A funny thing happened when by happy accident I started reading Unlikely Allies: How a Merchant, a Playwright, and a Spy Saved the American Revolution and also Robert Morris: Financier of the American Revolution at the same time as both books are set in the same time period.
The first book is about how the efforts of Beaumarchais and Silas Deane to send munitions, uniforms and other supplies to support the American revolution. The second book is how Robert Morris tried to send tobacco ships to France in order to pay for them. Both books thus focus on different sides of the Atlantic and spend a lot of time with their subjects wondering why they haven't heard anything from the other and just what was going on. After a while I felt that if I could just get the two books to talk to one another all would be well!
This author likes, I think, his subject a little bit too much. Although he mentions the critiques of his contemporaries, Morris almost always has the last word.
He also suggests credit for things that he did not actually. For example, it was during the Revolution that the idea of creating a new currency based on the decimal system was invented. (Thank goodness or we might still be worried about pounds, shillings and pence, or even worse Spanish pieces of eight!) Most historians believe it was Gouverneur Morris (no relation) who first made this proposal, but this author does not ascribe an originator, leaving one to think that Robert Morris started the idea.
Sometimes he misses nuances. Discussing the pair of Madison and Hamilton, he says that while Madison was with Morris/Hamilton financial program in 1783, he moved against it in 1790. That's not entirely accurate. Madison was for some of the Morris measures, but always against the national bank. It's a long book, it wasn't necessary to gloss over a point this large. (For more on this topic, see The Power of the Purse by Ferguson, which the author admits to having read.)
On the Compromise of 1790, many popular histories (and the musical) only tell Jefferson's version of the story and omit all the complex negotiations that preceded his involvement. As Morris was a a big part of the negotiation, this book does a good job covering all of that.
Regarding his disasters in land speculation, the book only shows us cases of people who failed at it, subtly hinting that it was not so much their fault. But people like James Duane who succeeded at it are not mentioned.
That Morris owned slaves is barely touched upon.

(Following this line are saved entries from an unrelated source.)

Relaxed structures: amorphous SiO2/HfO2 with an oxide layer of 75% Th and 25% Ta

Each slab has the added oxide between SiO2 below and HfO2 above. Learned potentials melted, quenched and relaxed it. DFT then relaxed only its middle, for up to 12 steps.

A slab (Hf24O113Si24Ta2Th6), relaxed in r2SCAN:
169
Lattice="10.5 0 0 0 10.5 0 0 0 30" pbc="T T F"
O 4.412 6.795 5.458
O 7.144 5.593 5.559
O 6.762 8.245 5.597
O 9.366 8.758 5.606
O 7.743 0.365 5.792
O 1.712 7.989 5.788
O 9.973 4.476 6.04
O 1.966 5.513 5.994
Si 6.051 6.814 5.973
Si 2.872 6.86 6.178
Si 7.913 9.271 6.186
O 7.751 3.126 6.337
Si 8.308 4.665 6.363
Si 0.274 8.526 6.426
O 5.55 1.588 6.467
Si 7.18 1.645 6.667
Si 0.908 4.649 6.899
O 0.64 10.018 6.917
O 3.124 0.401 7.018
O 1.903 3.441 7.422
Si 4.538 0.977 7.585
O 5.881 6.712 7.585
O 10.245 7.582 7.625
O 8.402 5.485 7.76
O 3.268 7.054 7.756
O 7.734 9.245 7.835
Si 1.796 0.036 7.888
O 4.245 4.676 7.96
O 7.498 1.3 8.245
O 0.429 5.288 8.332
Si 4.544 6.226 8.342
Si 3.195 3.532 8.434
Si 9.655 6.299 8.41
O 5.365 10.351 8.435
O 4.045 2.17 8.543
O 1.057 1.199 8.783
Si 6.973 10.341 8.794
O 2.264 9.379 8.933
O 2.443 3.388 9.882
O 4.834 6.332 9.927
O 9.42 6.583 9.98
Si 1.547 2.041 10.085
O 7.304 10.162 10.337
Si 2.133 9.73 10.536
O 0.189 2.568 10.798
O 2.321 0.828 10.883
O 3.285 8.824 11.14
O 0.793 9.249 11.323
O 2.973 5.54 11.506
Si 4.543 5.951 11.483
Si 9.501 6.166 11.55
O 0.352 5.284 11.944
Si 6.894 10.198 11.901
O 5.334 9.938 12.042
O 8.15 5.505 12.052
O 5.395 4.798 12.195
Si 10.429 2.331 12.356
O 4.814 7.286 12.423
O 9.689 7.533 12.443
Si 4.252 8.809 12.4
O 9.858 0.794 12.551
O 7.183 1.145 12.612
Si 1.797 5.716 12.578
Si 0.549 8.392 12.668
O 7.726 9.128 12.734
O 1.728 7.307 12.898
O 9.026 2.951 13.086
O 1.249 2.596 13.198
Si 8.578 1.342 13.395
Th 6.989 4.68 13.742
O 3.61 9.227 13.823
O 2.232 5.051 14.009
O 0.382 9.116 14.101
Th 7.898 8.088 14.614
O 8.822 5.967 14.761
O 6.147 6.496 14.843
O 8.739 0.978 14.943
O 3.986 1.391 15.028
Th 2.219 2.922 15.095
O 6.195 9.609 15.113
O 6.904 2.868 15.268
Ta 4.443 9.854 15.486
O 4.436 4.007 15.603
Th 3.766 6.166 15.733
Si 0.728 8.751 15.69
O 10.27 3.101 15.883
O 1.541 7.327 15.969
O 9.712 8.208 16.161
O 1.547 10.058 16.236
Ta 8.515 2.391 16.343
Th 10.206 5.642 16.44
O 4.123 8.231 16.357
Hf 5.234 2.251 16.534
O 1.915 4.643 16.613
O 8.175 4.257 16.893
O 7.118 1.08 17
O 4.52 0.386 17.155
O 3.461 2.678 17.74
Th 2.33 0.528 18.289
O 3.563 5.985 18.34
O 8.812 2.241 18.369
O 6.048 2.858 18.476
O 8.874 6.113 18.49
O 1.016 2.533 18.557
O 0.956 5.908 18.599
O 8.743 9.349 18.632
Hf 2.29 4.169 18.656
O 6.343 5.984 18.67
O 0.945 9.101 18.651
O 3.483 9.16 18.735
Hf 7.559 4.311 18.831
O 6.275 9.284 18.755
Hf 7.567 0.477 18.876
Hf 2.316 7.578 19.031
Hf 7.598 7.687 19.128
O 3.856 0.804 20.065
Hf 10.234 2.365 20.099
O 3.776 4.103 20.12
Hf 4.913 5.876 20.123
Hf 4.981 2.464 20.178
O 9.047 4.134 20.187
Hf 10.185 5.891 20.19
Hf 4.862 9.406 20.157
Hf 10.183 9.427 20.157
O 9.046 0.684 20.33
O 1.046 0.629 20.508
O 6.334 0.748 20.532
O 3.771 7.52 20.487
O 9.028 7.643 20.529
O 1.082 4.189 20.555
O 6.327 4.192 20.633
O 1.077 7.554 20.647
O 6.288 7.616 20.666
O 5.173 2.402 22.279
O 10.427 2.401 22.255
O 5.172 5.901 22.278
O 10.425 5.9 22.255
O 5.171 9.401 22.279
O 10.425 9.4 22.255
O 2.454 2.394 22.464
O 7.699 2.403 22.463
O 2.453 5.896 22.462
O 7.699 5.901 22.463
O 2.454 9.397 22.465
O 7.697 9.402 22.465
Hf 1.34 0.646 22.743
Hf 1.34 4.145 22.74
Hf 1.339 7.646 22.74
Hf 6.584 0.652 22.76
Hf 6.584 4.151 22.761
Hf 6.584 7.65 22.761
Hf 9.177 2.4 23.843
Hf 9.177 5.899 23.843
Hf 9.176 9.4 23.843
Hf 3.92 2.395 23.862
Hf 3.919 5.895 23.86
Hf 3.92 9.395 23.862
O 5.215 0.649 24.235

An epilog kindly recounts the significant previous biographies in some detail. The author is at odds with Ferguson's history of revolutionary finance, in particular the suggestion that Morris may have taken advantage of his position as financier for personal gain. To counter that argument, he states that in the thousands of Morris papers published, there is no evidence of it. On the other hand, that's not the kind of thing one would find in a person's papers. That's the kind of document that's destroyed after reading. On the other hand, an independent auditor found that Morris had taken $80K of the government's money during the war. The author barely mentions this, pointing out that Morris always disputed it. However, Morris did pay the government back $93K after this was revealed, and this at a time when he badly needed money and was likely to go to debtor's prison, which eventually occurred.

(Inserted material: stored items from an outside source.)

H 5.772 11.592 14.554
H -3.159 8.695 14.685
Ru 1.51 2.358 14.804
C 3.627 8.529 14.768
C -2.889 9.755 14.836
H 9.317 3.8 14.941
C 6.737 11.165 14.865
H 8.02 4.974 15.021
H 1.418 9.805 15.026
C 9.098 4.853 15.171
C 1.146 10.852 15.155
C 6.876 2.634 15.286
C -1.446 2.761 15.279
C -1.245 6.852 15.264
C 6.819 7.355 15.272
H 0.066 10.88 15.301
H -1.621 3.839 15.361
H 0.819 7.382 15.432
H 6.403 8.361 15.384
H 7.923 2.391 15.485
H 6.743 3.701 15.465
H -1.105 5.79 15.474
H 5.083 6.12 15.63
H 7.87 7.387 15.58
H 10.057 2.076 15.662
H -0.426 2.564 15.687
H -2.223 7.14 15.655
H -0.311 8.723 15.716
C -0.135 7.662 15.879
H 5.933 0.808 15.982
H 3.524 3.667 15.968
H 11.307 0.901 16.053
C 11.055 1.958 16.082
C 6.03 6.372 16.114
C 5.984 1.865 16.23
H 4.973 2.26 16.244
H 2.966 11.277 16.203
H 6.578 5.448 16.285
C 3.363 8.385 16.261
C -2.939 10.088 16.318
C 6.696 10.875 16.349
C 1.896 11.425 16.327
C 2.527 3.458 16.351
H 8.429 0.802 16.479
H 1.898 5.513 16.49
H 3.19 7.336 16.505
H -2.786 11.155 16.471
C 9.454 5.15 16.618
H 2.501 8.96 16.588
H 5.823 10.261 16.573
H 3.006 1.365 16.742
H -3.898 9.795 16.749
H -5.886 10.364 16.682
C 2.253 2.142 16.831
H 10.514 4.974 16.812
H 4.239 8.728 16.816
H -2.149 9.539 16.836
H 13.349 0.135 16.898
H -0.195 4.432 16.939
H 9.235 6.19 16.873
H -0.085 7.462 16.954
H 11.047 2.29 17.123
C 1.943 4.622 17.115
H 5.81 6.813 17.089
H 6.402 1.97 17.237
H 1.573 10.897 17.23
H 8.875 4.505 17.285
C 0.569 4.342 17.724
C 1.286 1.982 17.914
H 2.649 4.836 17.932
C 0.506 2.984 18.35
H 1.224 1.008 18.389
H 0.32 5.114 18.457
H -0.193 2.815 19.162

Overall, what can we say about Morris? In his time, the smartest and most capable American in matters of finance and probably indispensable for managing the war, but also he did not stop his personal commercial activities while acting in government roles. This was explicitly approved by Congress because it enabled him to ship army supplies from France legally, for example, without explicitly violating France's treaty with Britain. He also helped Washington greatly in 1781 when he guaranteed various payments on his personal account. But when government and personal cargoes are on the same ship, and that ship goes down or has its contents captured, it gets tricky. It can be so easy to assign the losses to the government rather than to oneself. There's also a question of how he should have been rewarded for doing so much more than the office required, though officially there was no extra compensation for this. Did he justify hiding some profits to fix what he may have considered wrong? Further, he had considerable financial benefit because as the director of national finance, other merchants were much more willing to make deals with him.

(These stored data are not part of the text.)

In 7.267 8.181 7.105
In -3.327 8.433 7.094
In 1.802 11.065 7.093
In 0.326 2.225 7.333
In -5.4 11.005 7.333
In 5.066 11.575 7.333
O 1.904 0.682 7.372
O 12.775 1.308 7.37
O 6.798 10.41 7.373
O 5.116 0.781 7.595
O 11.085 4.04 7.595
O 5.277 7.579 7.595
O -0.346 4.232 7.854
O 3.665 9.989 7.854
O -3.326 10.585 7.854
O 1.596 7.308 8.069
O -1.633 7.364 8.07
O 0.03 10.133 8.069
O 7.203 2.21 8.964
O 5.466 5.019 8.98
O 8.812 5.168 8.952
O 10.523 1.821 9.226
O 3.52 2.385 9.246
O 7.487 8.199 9.227
O 1.916 4.869 9.326
O 1.978 11.641 9.336
O -3.911 8.307 9.364
O 0.314 1.994 9.47
O -5.599 11.167 9.474
O 5.278 11.691 9.471
In 5.355 1.247 9.749
In 10.517 3.996 9.747
In 12.583 1.365 9.807
In 5.584 7.121 9.773
In 6.848 10.215 9.8
In 2.045 0.855 9.87
In 0.011 4.137 9.976
In 7.197 4.146 9.985
In -3.591 10.345 9.978
In 3.567 10.331 9.97
In 1.736 6.909 10.119
In -2.044 7.446 10.12
In 0.306 10.455 10.11
In 8.726 1.141 10.175
In 3.788 4.301 10.175
In 8.976 6.991 10.175
O -1.946 3.408 10.548
O -0.324 6.254 10.495
O 1.86 9.003 10.479
O -1.577 9.54 10.486
O 5.186 9.039 10.561
O -3.279 12.392 10.62
O 6.828 0.045 10.7
O 10.849 5.889 10.708
O 3.785 6.486 10.718
O 5.594 3.063 11.041
O 8.874 3.225 10.997
O 7.106 6.08 10.989
O 7.131 10.527 11.842
O 1.612 1.006 11.939
O 12.779 1.009 11.884
H 5.654 2.966 12.01
O 0.243 3.968 12.138
O 3.133 4.245 12.125
O -3.848 10.102 12.098
O 3.515 10.658 12.086
O 9.128 0.639 12.23
O 9.213 7.517 12.323
O 1.477 6.982 12.54
In -0.352 6.035 12.64
O -1.923 7.594 12.578
In 2.085 9.101 12.618
In -1.771 9.68 12.624
O 0.354 10.267 12.596
In 7.107 0.065 12.839
In -1.638 3.016 12.765
In 10.71 6.088 12.838
In 5.334 9.562 12.844
In 11.074 0.187 12.943
In 3.523 6.16 12.901
In -3.857 12.242 12.884
In 1.859 2.876 13.008
In 8.622 9.495 12.977
In 8.918 2.845 13.125
In 7.417 6.387 13.069
In 7.16 12.35 13.062
O 3.779 8.197 13.407
O -1.896 11.605 13.442
O -1.968 4.994 13.463
O 8.978 4.985 13.453
O 5.518 5.568 13.486
O 7.103 1.977 13.602
O 10.894 2.25 13.571
O 6.94 8.358 13.59
O 3.455 1.747 13.824
O -5.494 11.356 13.937
O 5.407 11.465 13.904
O 0.004 1.992 14.048
H 5.527 5.106 14.345
H -0.025 2.002 15.013
Cl 2.388 4.606 15.032
In 4.141 2.517 15.552
C 5.973 0.802 15.833
O 6.812 0.142 16.19
Cl 5.846 4.048 16.171
Cl 2.938 1.62 17.357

In his later years he pushed his luck far too hard in buying millions of acres of land on credit. He was right that eventually the lands would be worth huge amounts, but dead wrong on the rate at which that would occur. He lost it all and wound up in prison. This also hurt not just his family, but many of his business partners.
Finally, a great deal of the program Hamilton put into place was invented by him, and likeminded Congressional delegates, in particular the ideas of a national bank, keeping the debts national, assuming those of the states, and paying them off via the tariff and sales of western lands. Indeed, when Washington formed the first government, it was his great friend Morris he turned to to become the first Treasury secretary. Morris was too embroiled in financial ventures at the time, and his first round doing this had not gone so well, so he recommended Hamilton. Washington was stunned as he had no idea that his young former aide knew anything about finance whatever.
So, like most founders, Morris was capable, sometimes brilliant, but not free of errors.